I was trying a hands on the spark dataframes. With previous knowledge from Cascading Framework which has a trap mechanism to filter out faulty rows (rows with null values) into a separate Tap called Trap. Those who are unaware let me make that clear. When you get a faulty row which has been read from a text file. The framework either scraps out the bad row from the entire data or stops the execution. Now in apache spark, I observed that the bad rows didn't hinder the execution. That is good but when it comes to getting business insights from data, Quality of the data Does matter!
So, I have a text file with bunch of rows in it (you may pick up any dataset, you like to), in which few records do contain null values. Now I load the text file into a Dataframe with spark.read.csv. Now, what I want to do is analyze the Dataframe and dynamically create a column named "isMyRowBad" where the logic will analyze each rows at a time and if the logic finds out the row which has a null value, it flags the isMyRowBad column on that particular row as true and the columns which do not have null values, the corresponding column isMyRowBad should have false for that purticular row which is clean.
Giving you the overview of the incoming and outgoing datasets
INCOMING DATAFRAME
fname,lname,age
will,smith,40
Dwayne,Nunn,36
Aniruddha,Sinha,
Maria,,22
OUTGOING DATAFRAME
fname,lname,age,isMyRowBad
will,smith,40,false
Dwayne,Nunn,36,false
Aniruddha,Sinha,,true
Maria,,22,true
The above method to classify good and bad rows might seem a little foolish but it does make sense since I will not need to run filter operation multiple times. let us take a look, how?
Suppose I have a Dataframe named inDf as inputDf and AnalysedDf:(DataFrame,DataFrame) as output Df Tuple
Now, I did try this part of code
val analyzedDf: (DataFrame, DataFrame) = (inputDf.filter(_.anyNull),inputDf.filter(!_.anyNull))
This code segregates good and bad rows. I agree! but this has a performance setback as filter runs two times which means filter will iterate all over the dataset for two times!( you may counter this point if you feel running filter two times does make sense when considering 50 fields and atleast 584000 rows ( that is 250 mb of data)!)
and this as well
val analyzedDf: DataFrame = inputDf.select("*").withColumn("isMyRowBad", <this point, I am not able to analyze row>
The above snippet shows where I am not able to figure out how to sweep the entire row and mark the row as bad with a boolean value.

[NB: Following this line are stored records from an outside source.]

Relaxed structures: Immm V3B4(001) on R-3m Ba3As2O8(0001)

10 cells of V3B4(001) on 3 of Ba3As2O8(0001), with [010] along [1-210]; the film is strained by +0.7% and −4.8% in the plane and +1.1% along its normal. The learned potential PET-MAD placed the film on the substrate, for up to three pairs of terminations. DFT then relaxed up to 6 Å on each side of the interface, with the rest of the substrate held and the rest of the film rigid, and the same atoms of each slab alone.

The strained slab of Immm V3B4(001) alone (80 B and 60 V atoms), relaxed in r2SCAN+rVV10:
140
Lattice="5.7519 0 0 -2.8759 14.9438 0 0 0 25.6" pbc="T T F"
V 1.407 0.006 7.034
V 4.283 0.006 7.034
V 1.407 2.995 7.034
V 4.283 2.995 7.034
V 1.407 5.984 7.034
V 4.283 5.984 7.034
V -1.469 8.972 7.034
V 1.407 8.972 7.034
V -1.469 11.961 7.034
V 1.407 11.961 7.034
B -0.031 1.5 7.666
B 2.845 1.5 7.666
B -0.031 4.489 7.666
B 2.845 4.489 7.666
B -0.031 7.478 7.666
B 2.845 7.478 7.666
B -0.031 10.466 7.666
B 2.845 10.466 7.666
B -0.031 13.455 7.666
B 2.845 13.455 7.666
B 2.845 0.006 8.591
B 5.721 0.006 8.591
B -0.031 2.995 8.591
B 2.845 2.995 8.591
B -0.031 5.983 8.591
B 2.845 5.983 8.591
B -0.031 8.972 8.591
B 2.845 8.972 8.591
B -0.031 11.961 8.591
B 2.845 11.961 8.591
V 1.407 1.5 9.484
V 4.283 1.5 9.484
V 1.407 4.489 9.484
V 4.283 4.489 9.484
V 1.407 7.478 9.484
V 4.283 7.478 9.484
V -1.469 10.467 9.484
V 1.407 10.467 9.484
V -1.469 13.455 9.484
V 1.407 13.455 9.484
B 2.845 0.006 10.343
B 5.721 0.006 10.343
B -0.031 2.995 10.343
B 2.845 2.995 10.343
B -0.031 5.983 10.343
B 2.845 5.983 10.343
B -0.031 8.972 10.343
B 2.845 8.972 10.343
B -0.031 11.961 10.343
B 2.845 11.961 10.343
B -0.031 1.5 11.276
B 2.845 1.5 11.276
B -0.031 4.489 11.276
B 2.845 4.489 11.276
B -0.031 7.478 11.276
B 2.845 7.478 11.276
B -0.031 10.467 11.276
B 2.845 10.467 11.276
B -0.031 13.455 11.276
B 2.845 13.455 11.276
V 1.407 0.006 11.983
V 4.283 0.006 11.983
V 1.407 2.995 11.983
V 4.283 2.995 11.983
V 1.407 5.984 11.983
V 4.283 5.984 11.983
V -1.469 8.972 11.983
V 1.407 8.972 11.983
V -1.469 11.961 11.983
V 1.407 11.961 11.983
V -0.032 1.501 13.613
V 2.844 1.501 13.613
V -0.032 4.489 13.613
V 2.844 4.489 13.613
V -0.032 7.478 13.613
V 2.844 7.478 13.613
V -0.032 10.467 13.613
V 2.844 10.467 13.613
V -0.032 13.456 13.613
V 2.844 13.456 13.613
B 1.406 0.006 14.318
B 4.282 0.006 14.318
B 1.406 2.994 14.318
B 4.282 2.994 14.318
B 1.406 5.983 14.318
B 4.282 5.983 14.318
B -1.47 8.972 14.318
B 1.406 8.972 14.318
B -1.47 11.961 14.318
B 1.406 11.961 14.318
B 1.406 1.5 15.25
B 4.282 1.5 15.25
B 1.406 4.489 15.25
B 4.282 4.489 15.25
B 1.406 7.478 15.25
B 4.282 7.478 15.25
B -1.47 10.466 15.25
B 1.406 10.466 15.25
B -1.47 13.455 15.25
B 1.406 13.455 15.25
V 2.844 0.006 16.089
V 5.72 0.006 16.089
V -0.032 2.995 16.089
V 2.844 2.995 16.089
V -0.032 5.984 16.089
V 2.844 5.984 16.089
V -0.032 8.972 16.089
V 2.844 8.972 16.089
V -0.032 11.961 16.089
V 2.844 11.961 16.089
B 1.406 1.5 16.988
B 4.282 1.5 16.988
B 1.406 4.489 16.988
B 4.282 4.489 16.988
B 1.406 7.478 16.988
B 4.282 7.478 16.988
B -1.47 10.466 16.988
B 1.406 10.466 16.988
B -1.47 13.455 16.988
B 1.406 13.455 16.988
B 1.405 0.004 17.945
B 4.281 0.004 17.945
B 1.405 2.993 17.945
B 4.281 2.993 17.945
B 1.405 5.981 17.945
B 4.281 5.981 17.945
B -1.471 8.97 17.945
B 1.405 8.97 17.945
B -1.471 11.959 17.945
B 1.405 11.959 17.945
V -0.033 1.501 18.514
V 2.843 1.501 18.514
V -0.033 4.489 18.514
V 2.843 4.489 18.514
V -0.033 7.478 18.514
V 2.843 7.478 18.514
V -0.033 10.467 18.514
V 2.843 10.467 18.514
V -0.033 13.456 18.514
V 2.843 13.456 18.514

Hope, you all got to understand what am I aiming to achieve. Please ignore the syntactical errors if you find in the snippets since I typed them here right away(will correct the same with future edits)
Please give me a hint(a little code snippet or a pseudo code will be enough) on how to proceed with the challenge. Please reach out to me if you didn't understand what I intend to do.
Any help will be greatly appreciated. Thanks in advance!
P.S: There are brilliant people out here on BigData/spark/hadoop/scala etc. Request you to kindly correct me on any point which I might have wrongly written(conceptually)
The below code give me a solution by the way. Please have a look
package aniruddha.data.quality
import org.apache.spark.sql.{DataFrame, SparkSession}
import org.apache.spark.sql.types.{IntegerType, StringType, StructField, StructType}
import org.apache.spark.sql.functions._
/**
* Created by aniruddha on 8/4/17.
*/
object DataQualityCheck extends App {
val spark = SparkSession.builder().master("local[*]").getOrCreate()
import spark.implicits._
val schema: StructType = StructType(List(
StructField("fname", StringType, nullable = true),
StructField("lname", StringType, nullable = true),
StructField("age", IntegerType, nullable = true),
StructField("pan", StringType, nullable = true),
StructField("married", StringType, nullable = true)
))
val inputDataFrame: DataFrame = spark
.read
.schema(schema)
.option("header",true)
.option("delimiter",",")
.csv("inputData/infile")
//inputDataFrame.show()
val analysedDataFrame: DataFrame = inputDataFrame.select("*").withColumn("isRowBad", when($"pan".isNull||$"lname".isNull||$"married".isNull,true).otherwise(false))
analysedDataFrame show
}
input
fname,lname,age,pan,married
aniruddha,sinha,23,0AA22,no
balajee,venkatesh,23,0b96,no
warren,shannon,72,,
wes,borland,63,0b22,yes
Rohan,,32,0a96,no
james,bond,66,007,no
output
+---------+---------+---+-----+-------+--------+
| fname| lname|age| pan|married|isRowBad|
+---------+---------+---+-----+-------+--------+
|aniruddha| sinha| 23|0AA22| no| false|
| balajee|venkatesh| 23| 0b96| no| false|
| warren| shannon| 72| null| null| true|
| wes| borland| 63| 0b22| yes| false|
| Rohan| null| 32| 0a96| no| true|
| james| bond| 66| 007| no| false|
+---------+---------+---+-----+-------+--------+
The code works fine but I have a problem with the when function. Can't we just select all the columns without hardcoding it?